TASK GOAL: Using the text below about Huxley's book and Miller's play, explain in one or two sentences why Abigail Williams accuses Elizabeth of witchcraft.

Aldous Huxley also drew analogies
between the religious mania and demonic possession in seventeenth-century
France and the modern method of demonizing victims to
incite and justify political persecution."In medieval and early modern
Christendom," Huxley observed, "the situation of sorcerers and their
clients was almost perfectly analogous to that of Jews under Hitler,
capitalists under Stalin, communists and fellow travelers in the United
States. They were regarded as agents of a Foreign Power, unpatriotic
at the best and, at the worst, traitors, heretics, enemies of the people."
4

In Huxley's book Sister Jeanne, provoked by a malicious mixture
of sexual desire and jealousy, accuses Father Grandier of bewitching
her. Similarly, in Miller's play, the young Abigail Williams, a servant
in the Proctors' household, accuses John Proctor's wife, Elizabeth, of
witchcraft. By taking revenge on Elizabeth, who'd dismissed her, she
hopes to recapture John, who'd ended their brief liaison. Proctor,
known for his truthfulness, tries to save his wife by confessing his
adultery and revealing Abigail's treacherous motives. But Elizabeth,
lying to protect him, denies his guilt and condemns them both to
death. Proctor is offered the chance to save his life by confessing to
the crime of witchcraft, but saves his name and his soul by refusing
to do so. Like Father Grandier, Proctor is innocent and shows exemplary
courage in the face of death.

The play's title is striking and vivid, but Miller later admitted that
"nobody knew what a crucible was." Though the word suggests "crucifixion,"

DATA SUPPLIED:
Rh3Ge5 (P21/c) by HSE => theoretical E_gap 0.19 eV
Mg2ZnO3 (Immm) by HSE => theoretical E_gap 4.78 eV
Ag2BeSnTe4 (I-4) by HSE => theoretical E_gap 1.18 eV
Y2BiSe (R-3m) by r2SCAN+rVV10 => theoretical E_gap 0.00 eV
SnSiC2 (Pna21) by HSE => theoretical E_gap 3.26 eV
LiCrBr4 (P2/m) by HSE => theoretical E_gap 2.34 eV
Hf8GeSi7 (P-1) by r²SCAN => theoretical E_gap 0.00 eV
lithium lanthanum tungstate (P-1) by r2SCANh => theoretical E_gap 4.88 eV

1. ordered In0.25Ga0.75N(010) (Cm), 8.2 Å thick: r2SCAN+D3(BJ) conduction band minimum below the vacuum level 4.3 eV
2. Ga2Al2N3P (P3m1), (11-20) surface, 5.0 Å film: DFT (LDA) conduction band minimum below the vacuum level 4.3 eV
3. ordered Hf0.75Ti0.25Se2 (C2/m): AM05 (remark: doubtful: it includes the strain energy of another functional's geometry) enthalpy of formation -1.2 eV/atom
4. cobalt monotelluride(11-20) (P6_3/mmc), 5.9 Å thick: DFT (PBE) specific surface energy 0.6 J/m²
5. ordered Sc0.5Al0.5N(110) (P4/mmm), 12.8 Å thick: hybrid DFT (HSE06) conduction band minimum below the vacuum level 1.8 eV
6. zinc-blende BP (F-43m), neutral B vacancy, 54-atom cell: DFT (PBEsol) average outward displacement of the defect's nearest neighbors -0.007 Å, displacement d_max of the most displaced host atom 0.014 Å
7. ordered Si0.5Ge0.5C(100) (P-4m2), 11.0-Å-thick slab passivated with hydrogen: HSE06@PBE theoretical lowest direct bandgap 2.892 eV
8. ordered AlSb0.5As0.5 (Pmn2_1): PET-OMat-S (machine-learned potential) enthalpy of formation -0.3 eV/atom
...
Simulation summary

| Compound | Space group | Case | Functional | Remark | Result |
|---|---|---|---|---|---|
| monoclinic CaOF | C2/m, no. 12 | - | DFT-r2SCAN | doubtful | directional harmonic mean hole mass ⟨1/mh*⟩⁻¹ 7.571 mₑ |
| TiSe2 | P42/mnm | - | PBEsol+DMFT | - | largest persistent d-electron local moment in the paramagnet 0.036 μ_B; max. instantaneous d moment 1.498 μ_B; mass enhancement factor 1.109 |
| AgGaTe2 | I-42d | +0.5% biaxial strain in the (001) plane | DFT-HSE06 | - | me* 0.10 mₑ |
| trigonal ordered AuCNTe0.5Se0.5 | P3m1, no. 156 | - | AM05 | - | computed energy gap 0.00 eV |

WRITTEN REPLY: Abigail wants revenge on Elizabeth, who had dismissed her. By taking it, she hopes to recapture John Proctor, who had ended their brief liaison.